It is now harder to tell at a glance where the enclosing function starts or ends. And once this assumption is broken once, the brain expects it to be broken again, causing reading disruption across the entire file.

Forms one under another, extra indentation for expressions only

(cond
  (= (some-function something) expected-value)
    (do
      (do-this)
      (and-also-do-that))
  (another-predicate something-else)
    (try
      (do-another-thing)
      (catch Exception _
        (println "Whoops!"))))

I resorted to this several times. The lines are not too long; the visual cues are there; it’s obvious what is the condition, what is the test, and what goes with what.

Except… it’s against the rules. List items stacked vertically should be aligned one under the other. I have to actively fight my Emacs to enforce this formatting, and it will be lost next time I press C-M-q on this form. No good.

Forms one under another, expressions prefixed by `#_=>`

(cond
  (= (some-function something) expected-value)
  #_=> (do
         (do-this)
         (and-also-do-that))
  (another-predicate something-else)
  #_=> (try
         (do-another-thing)
         (catch Exception _
           (println "Whoops!"))))

This one is my own invention: I haven’t seen it anywhere else. But I think it manages to avoid most problems.

#_ is a reader macro that causes the next form to be elided and not seen by the compiler. => is a valid form. Thus, #_=> is effectively whitespace as far as the compiler is concerned, and the indentation rules treat it as yet another symbol (although it technically isn’t one).
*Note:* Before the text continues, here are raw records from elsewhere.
It returned the following, as our script lays it out, with the sites numbered from 0 in the order B1, B2, B3, B4, B5, B6, O1, O2, O3, O4, O5, O6, O7, O8, O9, O10, O11, O12, O13, O14, O15, O16, O17, O18, Sn1, Sn2, Sn3, Sn4, Pb1, Pb2, Pb3, Pb4, Pb5.

```
  ε∞ (high-frequency dielectric tensor):
        4.474096     0.010869    -0.022361
        0.010869     3.835037     0.134778
       -0.022361     0.134778     4.494222
  Born effective charges Z* (e; rows j = field, columns β = displacement):
    site 0:
          3.510828    -0.670199    -0.285514
         -0.394454     0.322951     0.486632
          0.277162     0.393676     3.427158
    site 1:
          3.218351     0.404716    -0.304874
          0.338542     0.202242     0.508138
          0.317825     0.425041     3.424816
    site 2:
          3.531723     0.067390    -0.302627
          0.221537     0.426488     0.813738
          0.356857     0.903314     3.215149
    site 3:
          3.360181     0.165682    -0.385636
          0.229019     0.244117     0.652238
          0.381429     0.640092     3.415733
    site 4:
          3.462481     0.036336    -0.248940
          0.113236     0.199993     0.464001
          0.259934     0.428907     3.346230
    site 5:
          3.494093    -0.252479    -0.158210
         -0.084257     0.140864     0.344810
          0.204272     0.286852     3.420158
    site 6:
         -1.827464     0.720500    -0.083548
          0.584687    -1.840664    -0.684626
         -0.226020    -0.943783    -3.034123
    site 7:
         -1.835437     0.589303    -0.362821
          0.496347    -1.949290    -0.725917
         -0.440178    -1.143430    -2.836695
    site 8:
         -2.478644    -0.812001     0.862680
         -0.549101    -1.737187    -0.527799
          0.738439    -0.471707    -2.303335
    site 9:
         -2.984112     0.186487    -0.380480
         -0.022386    -1.292942     0.634513
         -0.612817     0.883746    -2.271573
    site 10:
         -3.102319     0.603608    -0.655615
          0.211427    -1.340995     0.606096
         -0.651899     0.859016    -2.204314
    site 11:
         -2.743323    -1.022302     0.914779
         -0.651445    -1.736264    -0.232671
          0.692425    -0.109398    -2.261517
    site 12:
         -1.687017     0.445049    -0.301896
          0.289510    -2.007758    -0.909055
         -0.437825    -1.398346    -2.984050
    site 13:
         -2.007271     0.533630    -0.473130
          0.364347    -1.897048    -0.763882
         -0.652829    -1.165657    -2.927224
    site 14:
         -2.978125     0.386173    -0.527046
          0.124741    -1.407674     0.573074
         -0.584321     0.745987    -2.152152
    site 15:
         -2.717987    -0.972186     1.010036
         -0.658382    -1.682351    -0.175264
          0.752919    -0.133888    -2.064321
    site 16:
         -2.938303     0.027748    -0.053612
         -0.142505    -1.441656     0.716992
         -0.195958     0.858456    -2.368213
    site 17:
         -2.601684    -0.919506     0.892621
         -0.702540    -1.644014    -0.237570
          0.766458    -0.198786    -2.318788
    site 18:
         -1.807614     0.635801    -0.204138
          0.592007    -1.950667    -0.647920
         -0.254389    -0.911300    -2.736389
    site 19:
         -2.104147     0.691530    -0.217266
          0.619239    -1.791040    -0.614680
         -0.287517    -0.799091    -2.861362
    site 20:
         -3.143707     0.671840    -0.833963
          0.329602    -1.293908     0.494622
         -0.970512     0.815151    -2.176548
    site 21:
         -2.673532    -0.788086     0.929407
         -0.470326    -1.809220    -0.286237
          0.676928    -0.090707    -2.321026
    site 22:
         -2.985478     0.128273    -0.105321
         -0.016221    -1.274776     0.742399
         -0.306146     0.965387    -2.465141
    site 23:
         -2.451128    -0.881339     0.782922
         -0.575171    -1.696915    -0.557138
          0.746504    -0.403155    -2.588589
    site 24:
          2.446492    -0.046522     0.000663
         -0.064221     2.879168    -0.088011
          0.051538    -0.028413     2.376087
    site 25:
          2.261442     0.084792    -0.020435
          0.007885     2.612834    -0.084040
         -0.036753    -0.111029     2.461235
    site 26:
          2.218787    -0.046134    -0.035368
         -0.034627     2.856731     0.014651
         -0.060034     0.203813     2.418043
    site 27:
          2.532493     0.146716     0.023754
          0.051166     2.755057    -0.182086
          0.050572    -0.299969     2.352032
    site 28:
          3.112829     0.009002     0.153928
         -0.111959     3.848889    -0.067904
         -0.184316    -0.044114     3.154683
    site 29:
          2.844211    -0.184147    -0.012746
         -0.032653     2.826733     0.044374
         -0.062993     0.180550     2.751620
    site 30:
          3.210012     0.087191     0.164703
          0.020580     3.798567    -0.211737
         -0.189685    -0.186854     3.090661
    site 31:
          2.808379     0.041566     0.028349
          0.060077     2.767010     0.030770
          0.024157    -0.063839     2.802687
    site 32:
          3.054988    -0.068432     0.189345
         -0.143703     3.912723    -0.130510
         -0.143227    -0.086522     3.219065
  Z* charge neutrality: 0.00575010 e pre-enforcement
  ε∞ is read to err by 0.007798, Z* by 0.008470 e
```

This build chooses its own k-points for the field. Its relative estimates, times the values, put the error of ε∞ at 0.0078 and that of the charges at 0.00847 e.

The principal values of the electronic permittivity ε∞ are 3.808, 4.467 and 4.528, with a mean of 4.268. Their square roots, 1.951, 2.114 and 2.128, are the refractive indices well below the gap and above the vibrations.

#### Born charges

A Born charge Z*(αβ) is the dipole along α that appears for each Å that the atom moves along β, which is also the force along β in a field along α. The charges have to sum to zero over the cell. Our DFT code's raw ones missed that by 0.0058 e, which it took off itself. The printed tensors come to the following in e, for one atom of each site:

| Site | Atoms | Mean | Principal values of the symmetric part |
| --- | --- | --- | --- |
| B1 | 1 | 2.420 | 0.18 3.45 3.63 |
| B2 | 1 | 2.282 | 0.09 3.25 3.50 |
| B3 | 1 | 2.391 | 0.18 3.42 3.57 |
| B4 | 1 | 2.340 | 0.11 3.36 3.55 |
| B5 | 1 | 2.336 | 0.14 3.40 3.47 |
| B6 | 1 | 2.352 | 0.10 3.45 3.50 |
| O1 | 1 | -2.234 | -3.46 -2.30 -0.94 |
| O2 | 1 | -2.207 | -3.43 -2.31 -0.88 |
| O3 | 1 | -2.173 | -3.22 -2.47 -0.83 |
| O4 | 1 | -2.183 | -3.34 -2.34 -0.87 |
| O5 | 1 | -2.216 | -3.67 -2.06 -0.92 |
| O6 | 1 | -2.247 | -3.54 -2.20 -0.99 |
| O7 | 1 | -2.226 | -3.75 -2.02 -0.91 |
| O8 | 1 | -2.277 | -3.55 -2.38 -0.90 |
| O9 | 1 | -2.179 | -3.41 -2.11 -1.02 |
| O10 | 1 | -2.155 | -3.53 -2.03 -0.90 |
| O11 | 1 | -2.249 | -2.98 -2.78 -0.98 |
| O12 | 1 | -2.188 | -3.45 -2.22 -0.89 |
| O13 | 1 | -2.165 | -3.23 -2.29 -0.97 |
| O14 | 1 | -2.252 | -3.22 -2.54 -1.00 |
| O15 | 1 | -2.205 | -3.91 -1.76 -0.95 |
| O16 | 1 | -2.268 | -3.42 -2.22 -1.17 |
| O17 | 1 | -2.242 | -3.16 -2.74 -0.83 |
| O18 | 1 | -2.246 | -3.30 -2.57 -0.86 |
| Sn1 | 1 | 2.567 | 2.36 2.44 2.89 |
| Sn2 | 1 | 2.445 | 2.25 2.41 2.67 |
| Sn3 | 1 | 2.498 | 2.21 2.40 2.89 |
| Sn4 | 1 | 2.547 | 2.22 2.54 2.88 |
| Pb1 | 1 | 3.372 | 3.10 3.16 3.86 |
| Pb2 | 1 | 2.808 | 2.66 2.77 2.99 |
| Pb3 | 1 | 3.366 | 3.04 3.21 3.86 |
| Pb4 | 1 | 2.793 | 2.72 2.81 2.85 |
| Pb5 | 1 | 3.396 | 3.04 3.20 3.94 |

The mean Born charges are +2.35 on B (nominally +3), -2.22 on O (nominally -2), +2.51 on Sn (nominally +2) and +3.15 on Pb (nominally +2). A Born charge differs from the ion's own charge because electrons shift along the bonds as their lengths change. The nominal charges are only those assumed for the formula, and needn't be the ions' own.

#### The lattice's part

In a slow field the ions move too, along the modes that were calculated for the vibrations at Γ. A mode with the mass-weighted eigenvector e has the dipole p(α) = Σ Z*(αβ) e(β)/√m, summed over the atoms, and adds 4π(e²/4πε₀) p(α) p(β)/(V ω²) to the permittivity, where e²/4πε₀ = 14.400 eV Å.

For the mode that adds most, at 18 cm⁻¹ (A), |p|² is 0.02938 e²/amu, ω² is 0.00119 eV/Å²/amu and V is 523.82 Å³. So it adds 4π × 14.400 × 0.02938/(523.82 × 0.00119) = 8.557 to the trace, or 2.852 to the mean. All the real modes that carry a dipole follow.

| cm⁻¹ | Symmetry | Dipole p (e/√amu) | Δε xx | yy | zz | yz | xz | xy | Mean |
| --- | --- | --- | --- | --- | --- | --- | --- | --- | --- |
| 18.0 | A | -0.1297 0.0267 0.1089 | 4.897 | 0.208 | 3.452 | 0.847 | -4.111 | -1.009 | 2.852 |
| 28.8 | A | -0.0060 -0.0336 -0.1240 | 0.004 | 0.128 | 1.747 | 0.473 | 0.084 | 0.023 | 0.626 |
| 35.2 | A | -0.0109 0.0063 -0.0048 | 0.009 | 0.003 | 0.002 | -0.002 | 0.004 | -0.005 | 0.005 |
| 37.2 | A | -0.0400 0.0023 0.0116 | 0.109 | 0.000 | 0.009 | 0.002 | -0.032 | -0.006 | 0.039 |
| 40.7 | A | -0.0235 0.0204 0.0732 | 0.031 | 0.024 | 0.304 | 0.085 | -0.097 | -0.027 | 0.119 |
| 44.9 | A | 0.0747 -0.0045 0.0549 | 0.260 | 0.001 | 0.141 | -0.011 | 0.191 | -0.016 | 0.134 |
| 51.6 | A | -0.0816 0.0188 -0.0676 | 0.235 | 0.012 | 0.161 | -0.045 | 0.194 | -0.054 | 0.136 |
| 53.8 | A | 0.0518 0.0633 0.0350 | 0.087 | 0.130 | 0.040 | 0.072 | 0.059 | 0.106 | 0.086 |
| 55.4 | A | 0.0235 0.0045 -0.0325 | 0.017 | 0.001 | 0.032 | -0.004 | -0.023 | 0.003 | 0.017 |
| 61.6 | A | -0.0359 0.0714 0.0721 | 0.032 | 0.126 | 0.129 | 0.127 | -0.064 | -0.063 | 0.096 |
| 63.4 | A | 0.0776 -0.0098 -0.0035 | 0.141 | 0.002 | 0.000 | 0.001 | -0.006 | -0.018 | 0.048 |
| 64.3 | A | 0.0502 -0.0419 0.0599 | 0.057 | 0.040 | 0.081 | -0.057 | 0.068 | -0.048 | 0.060 |
| 66.3 | A | 0.0317 -0.0293 -0.0514 | 0.021 | 0.018 | 0.056 | 0.032 | -0.035 | -0.020 | 0.032 |
| 71.2 | A | -0.0647 -0.0262 -0.0378 | 0.078 | 0.013 | 0.026 | 0.018 | 0.045 | 0.031 | 0.039 |
| 73.0 | A | 0.0563 -0.0192 0.0909 | 0.056 | 0.007 | 0.146 | -0.031 | 0.090 | -0.019 | 0.069 |
| 78.5 | A | -0.0072 0.0687 0.0312 | 0.001 | 0.072 | 0.015 | 0.033 | -0.003 | -0.008 | 0.029 |
| 80.0 | A | -0.0012 -0.0550 -0.0403 | 0.000 | 0.044 | 0.024 | 0.033 | 0.001 | 0.001 | 0.023 |
| 82.5 | A | -0.1238 0.0012 -0.0611 | 0.211 | 0.000 | 0.051 | -0.001 | 0.104 | -0.002 | 0.088 |
| 85.7 | A | -0.1374 0.1386 -0.0727 | 0.241 | 0.246 | 0.068 | -0.129 | 0.128 | -0.243 | 0.185 |
| 88.1 | A | 0.1098 0.1086 0.1387 | 0.146 | 0.143 | 0.233 | 0.182 | 0.184 | 0.144 | 0.174 |
| 90.6 | A | -0.1223 0.0547 0.2666 | 0.171 | 0.034 | 0.814 | 0.167 | -0.374 | -0.077 | 0.340 |
| 92.5 | A | 0.3150 0.0261 0.0751 | 1.090 | 0.007 | 0.062 | 0.022 | 0.260 | 0.090 | 0.386 |
| 94.2 | A | -0.0027 -0.2234 -0.1264 | 0.000 | 0.529 | 0.169 | 0.299 | 0.004 | 0.006 | 0.233 |
| 98.5 | A | 0.0818 0.2810 -0.2026 | 0.065 | 0.765 | 0.398 | -0.552 | -0.161 | 0.223 | 0.409 |
| 103.4 | A | 0.0636 0.0938 0.0677 | 0.036 | 0.077 | 0.040 | 0.056 | 0.038 | 0.052 | 0.051 |
| 106.9 | A | 0.1047 0.2443 0.0094 | 0.090 | 0.491 | 0.001 | 0.019 | 0.008 | 0.210 | 0.194 |
| 110.0 | A | 0.1087 0.1215 -0.0989 | 0.092 | 0.115 | 0.076 | -0.093 | -0.083 | 0.102 | 0.094 |
| 114.2 | A | 0.1649 -0.1763 -0.0231 | 0.196 | 0.224 | 0.004 | 0.029 | -0.027 | -0.209 | 0.141 |
| 118.6 | A | -0.0569 0.1956 -0.0394 | 0.022 | 0.256 | 0.010 | -0.052 | 0.015 | -0.074 | 0.096 |
| 125.0 | A | -0.0238 -0.2686 0.1085 | 0.003 | 0.434 | 0.071 | -0.175 | -0.015 | 0.038 | 0.169 |
| 131.2 | A | -0.1144 0.1683 0.0699 | 0.071 | 0.155 | 0.027 | 0.064 | -0.044 | -0.105 | 0.084 |
| 136.4 | A | -0.0427 -0.0188 -0.0646 | 0.009 | 0.002 | 0.021 | 0.006 | 0.014 | 0.004 | 0.011 |
| 138.7 | A | 0.0213 -0.1497 0.0930 | 0.002 | 0.109 | 0.042 | -0.068 | 0.010 | -0.016 | 0.051 |
| 147.3 | A | -0.0049 0.0287 0.1093 | 0.000 | 0.004 | 0.052 | 0.014 | -0.002 | -0.001 | 0.018 |
| 151.2 | A | 0.0771 -0.0590 -0.0340 | 0.024 | 0.014 | 0.005 | 0.008 | -0.011 | -0.019 | 0.015 |
| 155.1 | A | 0.0189 0.0255 0.0764 | 0.001 | 0.003 | 0.023 | 0.008 | 0.006 | 0.002 | 0.009 |
| 159.0 | A | 0.0049 -0.1813 0.0861 | 0.000 | 0.122 | 0.028 | -0.058 | 0.002 | -0.003 | 0.050 |
| 177.3 | A | 0.0439 -0.0475 0.0560 | 0.006 | 0.007 | 0.009 | -0.008 | 0.007 | -0.006 | 0.007 |
| 182.3 | A | 0.0414 0.0338 0.0253 | 0.005 | 0.003 | 0.002 | 0.002 | 0.003 | 0.004 | 0.003 |
| 196.1 | A | 0.0058 0.0465 -0.0020 | 0.000 | 0.005 | 0.000 | 0.000 | 0.000 | 0.001 | 0.002 |
| 208.8 | A | 0.0472 -0.0799 -0.1093 | 0.005 | 0.014 | 0.026 | 0.019 | -0.011 | -0.008 | 0.015 |
| 211.4 | A | 0.0618 0.0488 0.0999 | 0.008 | 0.005 | 0.021 | 0.010 | 0.013 | 0.006 | 0.011 |
| 273.9 | A | -0.2332 0.2048 0.1912 | 0.068 | 0.053 | 0.046 | 0.049 | -0.056 | -0.060 | 0.055 |
| 276.0 | A | -0.0042 -0.4875 -0.4860 | 0.000 | 0.293 | 0.291 | 0.292 | 0.002 | 0.002 | 0.195 |
| 279.5 | A | 0.9642 -0.0669 0.1566 | 1.118 | 0.005 | 0.030 | -0.013 | 0.182 | -0.078 | 0.384 |
| 297.6 | A | -0.3513 -0.2797 -0.8743 | 0.131 | 0.083 | 0.811 | 0.259 | 0.326 | 0.104 | 0.342 |
| 305.3 | A | 0.9362 0.0840 -0.4177 | 0.883 | 0.007 | 0.176 | -0.035 | -0.394 | 0.079 | 0.355 |
| 312.2 | A | -0.0464 -0.6468 0.9894 | 0.002 | 0.403 | 0.944 | -0.617 | -0.044 | 0.029 | 0.450 |
| 314.1 | A | -0.2645 0.7619 -0.0035 | 0.067 | 0.553 | 0.000 | -0.003 | 0.001 | -0.192 | 0.206 |
| 322.6 | A | -0.0415 -0.9805 -0.0991 | 0.002 | 0.868 | 0.009 | 0.088 | 0.004 | 0.037 | 0.293 |
| 331.7 | A | -0.0262 -0.0919 0.2663 | 0.001 | 0.007 | 0.061 | -0.021 | -0.006 | 0.002 | 0.023 |
| 341.5 | A | 0.1713 0.2306 0.2070 | 0.024 | 0.043 | 0.035 | 0.038 | 0.029 | 0.032 | 0.034 |
| 350.0 | A | 0.0086 0.2256 0.2329 | 0.000 | 0.039 | 0.042 | 0.040 | 0.002 | 0.001 | 0.027 |
| 354.0 | A | 0.3477 0.1462 0.1053 | 0.091 | 0.016 | 0.008 | 0.012 | 0.027 | 0.038 | 0.038 |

No tooling is broken, no assumptions are broken, and the #_=> tends to be syntax-highlighted unintrusively so it doesn’t stand out. I tend to read it aloud as “then.”

Meanwhile, in another galaxy

Other Lisps (Scheme and CL) wrap each test/expression pair in an extra pair of parens, thereby avoiding the blending of conditions and expressions when indented one under the other. But I’m still happy Clojure went with fewer parens. As I say, this is a corner case where additional pair of parens would somewhat help, but most of the time I find them less aesthetic and a visual clutter.

Careful with that middleware, Eugene

2020-01-21T00:00:00Z

Prologue

I’ll be releasing version 0.3 of Skyscraper, my Clojure framework for scraping entire sites, in a few days.

More than three years have passed since its last release. During that time, I’ve made a number of attempts at redesigning it to be more robust, more usable, and faster; the last one, resulting in an almost complete rewrite, is now almost ready for public use as I’m ironing out the rough edges, documenting it, and adding tests.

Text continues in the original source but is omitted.